Your counters can range from palm strikes to straight punches. “We specify the best technique for a specific situation, the best solution for a specific problem,” the Israeli martial arts expert says. “The best thing is to understand [your abilities and the situation] so you can have the best performance, and if you’re not able to do your best, you’ll still be able to function and solve the problem.”

The krav maga straight punch starts with a vertical fist and rotates to about 45 degrees while making contact, he says. “In training, you may not see a lot of turning because we don’t hit the partner. The turning is only at the end of the strike.”

Krav Maga Technique Situation #3: Sitting in a Chair

Although the basic concepts of the front-kick defense don’t change, the details for executing your chosen krav maga technique vary according to the situation. If you’re sitting in a chair when the attacker initiates, you start the same way — with a hand defense and body defense, Eyal Yanilov says. Swing your arm in front of your torso, effecting a redirection with your forearm, and move your body off-line.

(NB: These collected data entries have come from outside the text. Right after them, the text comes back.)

DFT results

| Crystal | Case | Theory | Remark | Result |
|---|---|---|---|---|
| amorphous SiO₂ surface bearing 4.1 OH groups per nm² | reaction O-H* + MoCl5 → O-MoCl4* + HCl at a full inhibitor layer of butanoic acid (bound by nPrCOOH + OH* → C4H7O2* + H2O; 3.4 per nm²), less one molecule per cell,, cell footprint 1.45 nm², gas pressure set to 10 Pa | transition-state theory on r2SCAN+rVV10 | not checked against measurements; an unconfirmed saddle; one patch of a glass that a learned potential made; the separated products may be too high; the slab has a lower form; with estimated vibrations | log10(net TOF / s⁻¹) at 250 °C, without competing reactions 1.3; log10(net TOF / s⁻¹) at 400 °C, without competing reactions 0.8; log10(net TOF / s⁻¹) at 550 °C, without competing reactions 0.6 |
| bare W(110) surface | reaction MoCl5 → MoCl4* + Cl* at a full inhibitor layer of acetic acid (bound by AcOH → C2H3O2* + ½ H2; 7.4 per nm²), cell footprint 1.48 nm², gas pressure set to 10 Pa | transition-state theory on rev-vdW-DF2//r2SCAN+rVV10 | not checked against measurements; each molecule is taken to wait as the bound ion; from a constrained structure, not a true saddle; the adsorbed precursor is ionized, so this holds only at about one per cell; the final products' energy is unknown; the inhibitors move aside, over an unknown barrier; with estimated vibrations | log10(net TOF / s⁻¹) at 250 °C, without competing reactions -29.7; log10(net TOF / s⁻¹) at 400 °C, without competing reactions -23.3; log10(net TOF / s⁻¹) at 550 °C, without competing reactions -19.3 |
| bare Ru(0001) | reaction Hf(NEtMe)4 → C12H31HfN4* + H* (by C-H scission; Hf(NEtMe)4 = tetrakis(ethylmethylamido)hafnium) at a full inhibitor layer of butanethiol (bound by BuSH → C4H9S* + ½ H2; 5.7 per nm²), 1.57 nm² cell, gas at 10 Pa | transition-state theory on r2SCAN+rVV10 | not checked against measurements; from a constrained structure, not a true saddle; the final products' energy is unknown; with estimated vibrations | log10(net TOF / s⁻¹) at 150 °C, without competing reactions -66.8; log10(net TOF / s⁻¹) at 250 °C, without competing reactions -55.3; log10(net TOF / s⁻¹) at 350 °C, without competing reactions -47.5 |
| amorphous Si3N4 with 4.3 NH2 and 4.3 NH per nm² | reaction Mo(C6H6)2 → Mo(C6H6)* + C6H6, 1.16 nm² cell, gas at 10 Pa | transition-state theory on r2SCAN+rVV10 | this method missed its lab check on sticking probabilities; a lower path may exist; a structure isn't fully relaxed; its edge-sharing tetrahedra may be unusually reactive; one patch of a glass that a learned potential made; the saddle may be that of another motion; the slab has a lower form | log10(net TOF / s⁻¹) at 150 °C, without competing reactions -16.2; log10(net TOF / s⁻¹) at 250 °C, without competing reactions -13.2; log10(net TOF / s⁻¹) at 350 °C, without competing reactions -11.1; log10(net TOF / s⁻¹) at 450 °C, without competing reactions -9.6 |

“When you move, one leg will go a little bit backward and the other forward, making it easy to get up,” he says. Immediately counterattack to the thug’s head with your palms, fists and hammerfists. If you feel so inclined, yank his head down into a rising kick or knee thrust. You can even pick up the chair and use it as a weapon.

Krav Maga Technique Situation #4: Defend and Disable From the Ground

If you’re sitting on the floor when you’re assaulted — either because you wanted to be there or were knocked down — you should deflect the kick while moving your body out of the path of the foot, Eyal Yanilov says. Again, use the 200-percent defense: 100 percent with your hand deflecting the leg and 100 percent with your body moving out of the way to the rear or side.

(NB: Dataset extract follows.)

DFT results

Q: What does r2SCAN give for Co2Cu4AgPt intermetallic (Pmm2, orthorhombic)?
A: The calculated E_gap is 0.00 eV.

Computed values

According to LAK on r2SCAN geometries, an O atom (bonded to 1 In, 1 Ga and 2 Zn; 2.92 Å from the defect) at an O vacancy (charge +2; the missing O was bonded to 1 In, 1 Ga and 2 Zn; nearest metals Zn at 2.1 Å, Zn at 2.2 Å, Ga at 2.2 Å, In at 2.3 Å and Ga at 2.9 Å) in amorphous InGaZnO4 (cooled at 3 K/ps) (remark: such values missed their lab check; a learned potential made the glass) has a ¹⁷O NMR quadrupolar coupling parameter C_Q of 2.86 MHz.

“As soon as you can, counterattack,” Eyal Yanilov says. “The moment you shift your weight, there’s no longer any weight on your legs, so you can kick with them.”

The Israeli martial arts expert’s favorite targets are the back and side of the knee, depending on the orientation of the aggressor. Continue kicking while you get up, he says. “Once you’re on one knee, you either move toward him and continue to attack, or you move away from the danger zone.”

Krav Maga Technique Situation #5: Lying Down (Worst-Case Scenario)

“If you’re lying on the ground, the natural behavior of an attacker will be to stomp on your head or chest,” Eyal Yanilov says. As dictated by the angle of the kick, your hand defense starts with a deflection aimed at the inside of the ankle or the lower leg, which deflects the foot from its path.

“Your body defense is a bit more difficult,” Eyal Yanilov says, “but you definitely have to move out of the way. Immediately counterattack to the groin. Before he falls on you, push yourself away by placing your hands on his knees—which also straightens his legs and keeps him from letting them bend and landing on you.”

Resume your counterattack with your legs, targeting his upper body, knees or groin. As with all krav maga defenses, you must then decide whether you will continue to counterattack —perhaps to ensure the safety of a loved one who isn’t quite so mobile — or leave the area and seek safety.